The Shelf – Statement
Critique on the urban development in Berlin-Kreuzberg
The longer the Berlin Art Prize exhibition has taken place in these still remaining halls, and the longer we watch the demolition work across the street, the more we regret that soon, this place will no longer exist. It is not only the buildings of the former car rental agency Robben & Wientjes that will be demolished, but also the accessibility and affordability of a place where neighbors and newcomers, anyone who had something to transport, used to meet. This property was sold quickly and secretly behind closed doors, and a commercial complex will be built here that will have a significant and negative impact on the neighborhood – rents so high that the people who have been living and working here for decades cannot afford them. This is one of the poorest parts of the city, and also one of the most attractive for real estate speculation. The artists and organizers of the Berlin Art Prize 2018 stand in solidarity with the local initiatives fighting against gentrification and displacement. The consequences of urban development that bypasses the needs of the locals affects all of us.

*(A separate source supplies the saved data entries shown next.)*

Properties predicted by machine learning for known or invented materials.

ML-r2SCAN meta-GGA predicts that Cd24Zn7MnO32 (Cm) has a shear modulus of 20.2 GPa.
ML-r2SCAN and r2SCAN+rVV10 predicts that trigonal S$_2$Se$_4$Tc$_2$W (P3m1) has an electronic permittivity of 12.3.
ML-r2SCAN meta-GGA predicts that the (021) facet of orthorhombic FeGe$_2$MnSc$_2$ (Ibam) has a work function of 3.66 eV.
ML-r2SCAN+rVV10 gives Ba5In8Ni7Rh7 (Pnma) a bulk modulus of 82 GPa.
ML-HSE06 hybrid DFT predicts that the O self-interstitial in trigonal BaGe$_4$O$_9$ (barium tetragermanate) (P321) (remark: further charges may be stable) has a transition level above valence band (+1/0) of 1.81 eV.
ML-r2SCAN on a learned potential's paths gives Co vacancy hopping in orthorhombic BCoNi (Fmmm) (path: the easiest) a migration barrier of 1.85 eV.
ML-r2SCAN+rVV10 with HSE06 band edges gives a Ni(111)/scheelite-type CaWO$_4$(112) stack an electron barrier of 1.42 eV.
ML-r2SCAN meta-GGA predicts that monoclinic Al$_3$CaLaO$_7$ (P2$_1$) has an estimated band gap of 5.00 eV.
ML-r2SCAN meta-GGA gives amorphous SiO2/HfO2 with an oxide layer of 75% Y and 25% Al (remark: a learned potential made the glass; this method failed a lab check; the HfO2 is largely crystalline) a threshold shift of -0.288 V.
ML-r2SCAN meta-GGA gives La2Mg3Sn2 (C2/m) an estimated band gap of 0.00 eV.
ML-r2SCAN+D3 predicts that Ga$_{10}$As$_{21}$Se$_{69}$ glass (at.%) (remark: a learned potential made the glass) has a formation energy of -0.12 eV/atom.
ML-r2SCAN meta-GGA predicts that orthorhombic Li$_6$S$_2$Se (Amm2) has a mean electron mass of 0.47 electron masses.
ML-HSE06 hybrid DFT predicts that the (100) surface of Rb2(OH)I (P4mm) (from the bulk band edges) has an ionization potential of 5.33 eV.
ML-HSE06 hybrid DFT predicts that cubic Cl$_6$HoLiRb$_2$ (Fm$\bar{3}$m) has an electronic permittivity of 2.72.
ML-r2SCAN meta-GGA gives Ga/N-terminated diamond(001) an interface energy of 2.96 J/m².
ML-r2SCAN meta-GGA gives the (100) facet of orthorhombic Cu$_3$Y$_2$ (Cmce) a surface energy of 1.25 J/m².
ML-r2SCAN+rVV10 with HSE06 band edges predicts that monolayer GaTe on Cd(0001) (remark: this method failed a lab check) has an electron barrier of 0.36 eV.
ML-r2SCAN+rVV10 with HSE06 band edges predicts that the SrTe(100)/CuNbO$_3$(110) interface has a valence offset (film less substrate) of 1.33 eV.
an ML model of a dielectric-dependent hybrid with spin–orbit coupling gives the β-Al$_{0.25}$In$_{0.25}$Ga$_{1.5}$O$_3$/β-AlGaO$_3$ interface, coherently strained to (010)-oriented β-Al$_{0.25}$Ga$_{1.75}$O$_3$ (remark: this method failed a lab check) a hole barrier from the first layer into the second of 0.03 eV.
ML-r2SCAN+rVV10 gives C14H9Cl2P3O3S (P-1) a mean electron mass of 6.8 electron masses.
ML-r2SCAN+rVV10 with HSE06 band edges gives Tm at the Te position in tetragonal Cu$_2$MgSnTe$_4$ (I$\bar{4}$2m) (remark: further charges may be stable; 4f levels left out) a transition level above valence band (0/-1) of 0.57 eV.
ML-r2SCAN meta-GGA gives the (10-12) surface of Ba5Ta4O15 (P-3c1) (from the bulk band edges) an ionization potential of 5.39 eV.
ML-r2SCAN meta-GGA gives tetragonal BaP$_2$PtRh (I$\bar{4}$m2) an estimated band gap of 0.00 eV.
ML-r2SCAN meta-GGA predicts that Hf$_{0.4}$Sc$_{0.4}$Ba$_{0.2}$O$_{0.64}$N$_{0.64}$ glass (remark: a learned potential made the glass) has a static dielectric constant of 20.5.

Compound, Symmetry, System, Method, Result
Pd15CuBeBi7, P6422, -, ML-DFT (r2SCAN), G-modulus 23 GPa
cubic chromium, "Im-3m, #229", Zn at infinite dilution, ML-DFT (r2SCAN), heat of solution with respect to the pure elemental solute 0.5 eV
Q: What does ML-r2SCAN give for BaSr2La2Mg3 (C2/m)?
A: The free-carrier plasma frequency is 2.0 eV.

# Properties predicted by machine learning for possibly hypothetical materials

Cr7Pt3 (Im-3m, cubic)
functional: ML-r2SCAN
imaginary part of the dielectric constant due to interband transitions at 2 eV: 21.3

Of course one can criticize the Berlin Art Prize e.V. for participating in the interim use of this space.
But one could also ask why The Shelf provided the only possibility to realize this exhibition in the city center this year. Because there are no affordable, large, and independent spaces for art in Berlin. The controversial Stadtschloss was rebuilt on the foundation of a debate, which has since sunken into the sands, about a Kunsthalle. If Pandion, our landlord and one of the biggest real estate developers in Germany, really wants to work towards a creative and sustainable city and the city of Berlin is serious about valuing art, decisions should be made in dialogue with residents and the independent scene.
While the Berlin Art Prize only requires a large exhibition space a few weeks each year, there are many other projects and people in this city who suffer greatly from forms of temporary usage. The concept of interim use, which the private real estate industry and Pandion see as cultural patronage, is not sustainable. While it makes for good marketing campaigns, artists and other cultural producers ultimately have to go when the start-ups and large-scale entrepreneurs come. Of the nine artists in this exhibition alone, eight live and/or work in situations dependent on short-term interim leases, which are precarious, acutely threatened, or not even present.
We call for an urban development policy without deals behind closed doors, in which the city is not prey. We call for spaces in which art can be manifest not as the culmination of current conflicts, but rather as a reflection on them, and creative force facing them.